[ARC5] QST articles.

[Ian Wilson]

Transform the series Ca, Rr to an equivalent parallel
combination. Add Cp to the transformed C. Transform
the result back to a series RC. Now you have a simple
LCR circuit. The L and C disappear at resonance. Rr
is transformed into a smaller equivalent value that provides
the correct magnitude load that the ARC-5 TX wants.

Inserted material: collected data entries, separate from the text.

Relaxed structures from a DFT study of these cases:
- MoO2Cl2 adsorbed on a full inhibitor layer of 2,2,6,6-tetramethyl-3,5-heptanedione (enol) (bound by Hthd + NH2* → C11H19O2* + NH3; 1.7 per nm²) on amorphous Si3N4 with 4.3 NH2 and 4.3 NH per nm²
- the reaction N-H* + MoO2Cl2 → N-MoO2Cl* + HCl at a full inhibitor layer of 2,2,6,6-tetramethyl-3,5-heptanedione (enol) (bound by Hthd + NH2* → C11H19O2* + NH3; 1.7 per nm²) on amorphous Si3N4 with 4.3 NH2 and 4.3 NH per nm²
- the reaction [C11H19O2]* + MoO2Cl2 → Cl* + [C11H19O2]MoO2Cl at a full inhibitor layer of 2,2,6,6-tetramethyl-3,5-heptanedione (enol) (bound by Hthd + NH2* → C11H19O2* + NH3; 1.7 per nm²) on amorphous Si3N4 with 4.3 NH2 and 4.3 NH per nm²
- MoO2Cl2 adsorbed on a full inhibitor layer of 2,2,6,6-tetramethyl-3,5-heptanedione (enol) (bound by Hthd + NH2* → C11H19O2* + NH3; 1.7 per nm²), less one molecule per cell, on amorphous Si3N4 with 4.3 NH2 and 4.3 NH per nm²
- the reaction N-H* + MoO2Cl2 → N-MoO2Cl* + HCl at a full inhibitor layer of 2,2,6,6-tetramethyl-3,5-heptanedione (enol) (bound by Hthd + NH2* → C11H19O2* + NH3; 1.7 per nm²), less one molecule per cell, on amorphous Si3N4 with 4.3 NH2 and 4.3 NH per nm²
- the reaction [C11H19O2]* + MoO2Cl2 → Cl* + [C11H19O2]MoO2Cl at a full inhibitor layer of 2,2,6,6-tetramethyl-3,5-heptanedione (enol) (bound by Hthd + NH2* → C11H19O2* + NH3; 1.7 per nm²), less one molecule per cell, on amorphous Si3N4 with 4.3 NH2 and 4.3 NH per nm²

They can include metastable forms and reference structures, such as a clean host or a free molecule. Learned potentials proposed many of the starting structures, and made any amorphous part.

A slab (C11Cl2H45MoN45O4Si31), relaxed in r2SCAN+rVV10 with the first 39 atoms held:
139
Lattice="10.7284 0 0 0.5929 10.8538 0 0 0 27.5" pbc="T T F"
H 2.188 4.547 6
H 5.754 2.33 6.18
H 10.494 4.261 6.169
H 3.997 7.335 6.398
H 6.981 8.052 6.417
H 3.483 2.948 6.589
H 6.258 10.457 6.727
H 5.228 4.859 6.786
Si 1.007 4.577 6.898
H 1.956 8.568 7.009
H 10.335 1.802 7.178
N 3.734 6.919 7.282
Si 5.192 1.868 7.478
N 3.711 2.662 7.536
N 8.811 6.255 7.483
H 2.967 10.382 7.474
N 5.474 0.144 7.553
H 8.732 0.884 7.605
H 11.187 8.916 7.608
N 0.959 6.191 7.706
Si 7.428 7.49 7.714
N 8.138 0.096 7.828
Si 4.791 5.75 7.882
Si 2.231 7.385 7.867
N 10.335 8.554 8.019
N 1.193 3.546 8.275
Si 10.277 6.88 8.401
N 3.258 10.443 8.433
Si 10.619 2.415 8.501
N 6.178 6.616 8.522
Si 6.697 0.455 8.707
N 6.376 2.136 8.839
Si 2.889 3.427 8.774
Si 9.291 9.658 8.783
Si 8.696 4.95 8.914
N 7.897 8.588 8.904
N 9.094 3.269 8.985
N 3.942 4.813 9.137
N 2.371 7.853 9.543
Si 2.256 0.795 9.616
N 0.534 1.141 9.57
Si 3.473 9.263 9.639
Si 7.495 3.031 9.847
N 9.788 5.978 9.787
N 7.277 4.748 9.9
N 3.069 2.264 10
N 4.974 8.637 9.984
Si 6.623 8.931 10.006
Si 6.408 6.202 10.216
N 7.101 10.532 10.339
N 9.65 10.521 10.305
Si 3.921 5.077 10.826
N 3.402 10.562 10.813
Si 10.526 0.257 10.903
Si 1.996 7.065 11.108
N 6.944 7.637 11.136
N 4.999 6.271 11.232
N 2.299 5.332 11.27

I have measured the output into a 50 ohm load using this
(and other) matching technique(s). I also have (somewhere)
a SPICE model including the variable mutual inductance
of the link coupling; this gives reasonable agreement with
my measurements (all at around 7050kc).

73, ian K3IMW

On 12/15/08, J Forster <jfor at quik.com> wrote:
> I would think so. Look at the circuit this way:
>
> Tx ------CCCCCCC-----o---------
>                      |        |
>                      |        |
>                 Cp =====    ===== Ca
>                      |        |
>                      |        Z Rr
>                      |        Z
>                      |        |
> GND -----------------o---------
>
> Cp is parallel capacitor
> Ca is antenna capacitance
> Rr is radiation resistance
>
> The capacitors form a Current Divider. The Roll-a-ductor resonanates the
> parallel combination of Cp+Ca; . Cp >> Ca
> Little gets out, IMO.
>
> -John
>